Explore the World of Bug Art on Your Next Visit to Vermont

John Hampson’s “Bug Art Star.”

While we are on the subject of art created by non-vertebrates, such as spider webs, let’s take a long look at art literally made from insects and their various body parts.

Yes, right here in Vermont those so inclined can hop on over to Saint Johnsbury and have a peek at the amazing art created by John Hampson. On display at the Fairbanks Museum are geometric mosaic designs made with thousands of actual moths, beetles and butterflies. The insects were meticulously placed on wooden boards and framed, creating an extraordinary, and unusual, to say the least, work of art.

Hampson was born in 1836 in Stockport, Cheshire, England. He arrived in the USA in 1860, married in the 70s, and then moved to Newark, New Jersey. He was fascinated with and passionate about insects. Due to his extraordinary love of all things insect, he spent literally years assembling each one of his nine mosaics. Each artwork contains anywhere from 6,300 to more than 13,500 insects or their parts. Even the frames of the mosaics are composed of shining beetles and colorful flies.

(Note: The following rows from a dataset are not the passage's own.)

DFT results

Calculations on orthorhombic VNiSi (#74) with PBEsol yield a volume of 11.5 Å³/atom.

Crystal	Case	experiment	Method	Electron affinity χ [eV]
rutile-type SiO<sub>2</sub>	(0 0 1) face, 9.4 Å thick film	SiO2 (phase not stated): electron affinity = 0.9 eV	DFT-PBEsol	4.24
With PBE0-D3(BJ), we obtain for gaseous Be(NEt2)2 a Be-N bond length (central atom to ligand) of 1.512 Å, an IAO atomic charge at the Be center of 1.54 e and a Q_Bader of the central Be of 1.69 e.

DFT results

Task: estimate the HSE06 hybrid DFT result for a (11-20)-oriented surface of Cd5SSeTe3 [R3m] (4.4 Å thick layer).
Answer: computed smallest direct gap 2.803 eV

Task: estimate the HSE06 hybrid DFT result for neutral v_N (site 2 of 6) in NbTi3Zr2N6 [Pmm2] (48-atom simulation cell, with respect to the elemental phases) (remark: doubtful: it includes the strain energy of another functional's geometry).
Answer: formation energy 2.00 eV

Task: estimate the HSE06 hybrid DFT result for neutral v_Se in SnHgK2Se4 [I-42m] (32-atom simulation cell, with respect to the elemental phases) (remark: doubtful: it includes the strain energy of another functional's geometry).
Answer: formation energy 1.34 eV

Task: estimate the r2SCAN+rVV10 result for CoTeO3 [Pnma] (remark: not the ground state; doubtful: it includes the strain energy of another functional's geometry).
Answer: formation energy -1.14 eV per atom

First-principles data

La$_{2}$Nb$_{2}$N$_{5}$F (space group Cm) | r2SCANh | magnetic moment: 0.00 μB/atom
ThCr2Si2-type BaRu$_{2}$As$_{2}$ (space group I4/mmm) | DFT-r2SCAN | magnetic moment: 0.00 μB/atom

First-principles data

| Crystal | Symmetry | System | Method | Mean outward shift of the defect site's first shell of neighbours [Å] | Largest shift of a host atom [Å] |
|---|---|---|---|---|---|
| AgIn₂Te₃I | P1 | Te(I)⁰ center, supercell size: 28 atoms | PBEsol | -0.298 | 0.331 |
| In₄Ga₂PAs₅ | Pm | In(Ga)⁰ center (site 1 of 2), supercell size: 24 atoms | r2SCAN | 0.122 | 0.140 |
Q: What does TPSSh give for rhombohedral AuK₅P₂ (R3̄m, #166)?
A: The calculated smallest direct gap is 1.878 eV.

Q: What does N12-SX give for tetragonal RhMg₂ (I4/mcm, #140)?
A: The density of states within about 0.2 eV of the Fermi level is 0.269 states/eV per atom.

Task: estimate the MACE-MPA-0 (machine-learned potential) result for rhombohedral CaNa₂GeCl₆ (R3, #146).
Answer: volume 26.7 Å³ per atom

Task: estimate the RS-DDH result for tetragonal TiZr₂HfO₈ (P4̄2m, #111) (+1% biaxial strain in the (100) plane).
Answer: calculated smallest direct gap 5.394 eV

Calculations on Al-substituting Si at the [001] symmetric tilt Σ5 (210) grain boundary in CsCl-type RuAl (solute replacing Al at 0.2 Å from the GB plane, coverage of 1 atom per 1.19 nm²) with DFT-r2SCAN (remark: not checked against measurements) yield a segregation energy from a substitutional site in bulk RuAl (negative if bound) of -0.09 eV.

Simulation summary

When a Ga atom (bonded to 4 O at 1.87 to 1.98 Å) in amorphous In-Ga-Zn-O (In:Ga:Zn = 4:1:1) (defect-free, quenched sample 1) is calculated with r²SCAN (remark: such values missed their lab check; a learned potential made the glass), the nuclear quadrupole coupling constant C_Q of ⁷¹Ga is -27.2 MHz and the asymmetry parameter η of the electric field gradient tensor is 0.35. When the gas-phase dissociative electron attachment e⁻ + MoCl(OEt) → MoCl⁻ + OEt is calculated with CCSD(T)//ωB97X-D3(BJ) (remark: not checked against measurements; a ground state's spin is unsure; a structure keeps a stray imaginary mode), the thermochemical reaction threshold ΔE(0 K) is 2.46 eV. When a surface Co atom (bonded to 3 H and 9 Co; level with the surface's top heavy atom; one of 16 alike) of Co(0001) with 1 ML of H in fcc sites is calculated with RPBE ΔSCF on r2SCAN+rVV10 geometries (remark: about the mean of a spin-split line), the Co 2p3/2 core-level shift with respect to the substrate line is -0.04 eV. When Si-O cleavage by aqueous HF/HCl in a Si(OSiH$_{3}$)$_{2}$(OH)-OSiH$_{3}$ cluster representing SiO$_{2}$ (3 further explicit waters, etchant at 1 mol/L, its parts already together, associative path) is calculated with r2SCAN-D4/SMD//B3LYP-D4 (remark: this method missed its lab check; in ωB97M-V/SMD it lies below a neighboring minimum, so is no barrier from that side), the Gibbs energy ΔG of transition state 2 (transfer of hydrogen) relative to the infinitely separated reactants at 25 °C is 39.1 kJ/mol.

formula, space group, case, functional, remark, result
Mg3WN4, Pmn21, -, HSE06 hybrid DFT, -, calculated widest DOS gap near the Fermi level EF 4.839 eV; calculated energy separation between the highest filled and lowest empty states 4.839 eV
IrInO4, P21/c, -, r2SCAN meta-GGA, -, average distance from In to its 6 nearest neighbors 2.159 Å
ZrRuAu2, P4/mmm, "neutral zirconium vacancy, periodic cell with 32 atoms", r2SCAN meta-GGA, doubtful, average DOS within approximately ±0.4 eV of the Fermi level 0.565 states/eV per atom
WPt3, Pmmn, "neutral platinum vacancy (site 2 of 2), in the tungsten-rich limit, using a cell of 32 atoms", GGA-PBEsol, -, E_form 1.64 eV
Ir2Co, I4/mmm, "(110) facet, film thickness 9.4 Å", HSE06 hybrid DFT, -, average DOS within approximately ±0.2 eV of the Fermi level 0.530 states/eV per atom; electron spin polarization in an energy window around EF -3.33 %; largest atomic spin magnetic moment 2.305 Bohr magnetons
WPd4, I4/m, "(001) facet, film thickness 5.7 Å", HISS+SOC, doubtful: it includes the strain energy of another functional's geometry, surface energy σ 2.05 J/m^2
YMnC2, P63/mmc, "(11-20) facet, film thickness 8.4 Å", HISS, -, calculated energy gap 0.00 eV
Ga3Al2P5, Imm2, "(100) facet, film thickness 7.7 Å", HISS, doubtful: it includes the strain energy of another functional's geometry, surface energy σ 1.00 J/m^2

Computed values

Crystal, Symmetry, System, Theory, Quantum efficiency at 193 nm [%], Saturation current density [A/cm²]
InB3O6, R-3, "wavelength: 193, thickness: 1200, diameter: 40, bias: 3, gap: HSE06, bands: semilocal", "a photodiode's simulation (drift-diffusion, with HSE06's gap and AMSET on r2SCAN's bands)", 94, 547.6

Formula	Functional	Remark	Result
vertical CdCl<sub>2</sub>/BiClTe heterostructure of monolayers	r2SCAN+rVV10 with HSE06 band edges	this method failed a lab check: barrier for holes	valence band offset of BiClTe with respect to CdCl<sub>2</sub> 2.98 eV
vertical LaOBr/ZrNBr heterostructure of monolayers	r2SCAN+rVV10 with HSE06 band edges	this method failed a lab check: barrier for holes	valence band offset of ZrNBr with respect to LaOBr 0.900 eV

In 1923 the Newark Evening News waxed poetic about Hampson’s art:

“Most of them are the common field flies and moths – the skippers, cabbage flies and other familiar to everyone who has a back yard. It would take perhaps three or four years for Hampson to complete one picture, mounting the insects so that the white, black, red, orange, blue and yellow wings would form pictures of famous American generals in characteristic poses, or intricate designs such as the North Star, completed in 1887, or the Centennial Wheel, finished in 1892, copies from patchwork quilts, which had won prizes at exhibitions. But no scraps of silk or calico can match the deathless coloring contained in the wings of these tiny children of the fields and flowers.”